Prayer Vigil Ends Faculty-Staff Retreat
At the Hour of Jesus's Sacrifice
August 13, 2008
The Central Catholic family gathered on the eve of the Solemnity of the Assumption of Mary, August 14, to pray for victims of violence and for an end to violence. Faculty, staff, parents, students, alumni and friends attended the chapel service.
The following were the words of welcome by the principal, Deacon Pat Cunningham:
We gather here in this sacred space, in the presence of the God who made us in His own image and likeness. We also gather to acknowledge that, in our ancestors the first man and woman, and in our own persons, we have by acts of self-will and violence great and small slapped the loving God in the face. And we who have scattered ourselves by sin also profess our hope in the plan of a God who loves us so much that he gave, and gives, and will give again His only begotten Son, who turned an act of supreme violence into a sacrifice. It is that sacrifice at this same ninth hour that saved us from the ultimate violence of eternal death, brought us back together in one Church, and gave us His own mother to be our mother.
God brings us here for many reasons: the men and women on death row across the world, the victims they tortured and maimed and murdered; the tiny babies destroyed before their birth, their mothers who by intimidation or misinformation think that the death of their offspring somehow enriches their lives, the merchants of death who profit by the transaction; we come to pray for both victims and victimizers, for consolation and healing for the former, for repentance for the latter; for eternal life for both.
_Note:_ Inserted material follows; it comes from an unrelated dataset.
Computed values

1. gaseous SiF3(NH2)⁻, doublet, anion of: aminotrifluorosilane: ωB97X-D3(BJ) (remark: the ion is at best metastable) widest F–Si–N angle 110 deg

And we pray that God lead all of us, not into the temptation to solve problems with mental or verbal or physical violence, but to communion in His Blessed Sacrament.
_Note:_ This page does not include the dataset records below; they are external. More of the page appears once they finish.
Calculated properties

Crystal	Symmetry	Case	Functional	Remark	Result
YGe2TaO8	I-4m2	-	mTASK	-	reciprocal of the direction-averaged inverse hole effective mass 0.971 m₀
SrGaB2S3O3	P1	-	r²SCAN	-	mean density of states in a window of roughly ±0.4 eV centred on E$_F$ 0.180 states/eV per atom; maximum zone-centre phonon frequency ω$_{max}$ of the modelled cell 1366 1/cm
MnW3B8	Fmmm	-	MACE-MPA-0 (machine-learned potential)	not the ground state	volume per atom 8.5 Å³/atom
Ag2 Au2 Ca1 Si4 Sr1	C222, no. 21	-	MACE-MPA-0 (machine-learned potential)	-	isotropic shear modulus μ (Hill approximation) 34.33 GPa; aggregate Young's modulus Y (VRH) 90.11 GPa; ν$_{VRH}$ 0.312; longitudinal sound velocity v$_l$ (polycrystalline) 4.218 km s⁻¹; transverse acoustic velocity v$_T$ in polycrystalline form 2.203 km s⁻¹; θ$_D$ from elastic constants 270.6 K
Ge2 Mg1 O5 Zn2	R3m, no. 160	-	PBEsol	-	reciprocal of the direction-averaged inverse hole effective mass 5.096 m₀
Al1 N1 Ti2	R3m, no. 160	-	HSE06	-	mean density of states in a window of roughly ±0.4 eV centred on E$_F$ 0.333 states/eV per atom
Bi4 Ga5 In2 P3	R3m, no. 160	-	PET-OMat-S (machine-learned potential)	without LO-TO splitting	highest phonon wavenumber at q = 0 (without LO–TO splitting) 330 1/cm
Mg1 Se2 Zn1	P3m1, no. 156	-	WC	-	θ$_D$ from elastic constants 235.3 K
Cs1 Li2 S4 Sn2 Tl1	Cm, no. 8	-	MACE-MPA-0 (machine-learned potential)	without LO-TO splitting	highest phonon wavenumber at q = 0 (without LO–TO splitting) 418 1/cm
BaAlGaPo4	I222	-	DD-r²SCANH	-	calculated energy gap 1.22 eV
Al1 B2 P3	P3m1, no. 156	under 12 GPa pressure	SOGGA	without LO-TO splitting	highest phonon wavenumber at q = 0 (without LO–TO splitting) 795 1/cm
Co1 La1 Y1	Immm, no. 71	ε_[100] = -0.8%, uniaxial	PET-OMat-S (machine-learned potential)	-	volume per atom 26.1 Å³/atom
Ti2Ag	I4/mmm	-	HSE06	-	mean density of states in a window of roughly ±0.2 eV centred on E$_F$ 0.377 states/eV per atom; Fermi velocity averaged over the Fermi surface 5.453 10⁵ m/s
Ga1 Ge5	P$\bar{6}$m2, no. 187	-	OFR2	doubtful: it includes the strain energy of another functional's geometry	formation energy from the elements 0.41 eV/atom
Ge1 S1 Se1 Sn1	R3m, no. 160	-	PBEsol	doubtful: it relaxed to a cell whose proportions differ from the given one's by over 8%; without LO-TO splitting	highest phonon wavenumber at q = 0 (without LO–TO splitting) 204 1/cm
TaMoN2	P-6	-	PET-OMat-S (machine-learned potential)	-	elastic stiffness c44 136.5 GPa; ν$_{VRH}$ 0.331; longitudinal sound velocity v$_l$ (polycrystalline) 6.554 km s⁻¹; transverse acoustic velocity v$_T$ in polycrystalline form 3.293 km s⁻¹; θ$_D$ from elastic constants 491.9 K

So it is meet, right and just that at the end of this week before Mary’s Assumption, when we have celebrated the life and death of martyrs like Sr. Teresa Benedicta, deacon Lawrence, Pope Pontian, and Fathers Gapp and Kolbe, we gather to celebrate the great reversal of violence. In weakness, God’s power reaches perfection. The cross, instrument of torture, has become in Christ the royal throne of God.
Intercessions were offered for the victims and victimizers, for it is not the will of the Father that anyone be lost.
The service concluded with a Spanish recitation of the prayer of Bishop Oscar Romero and the singing of the Prayer of St. Francis.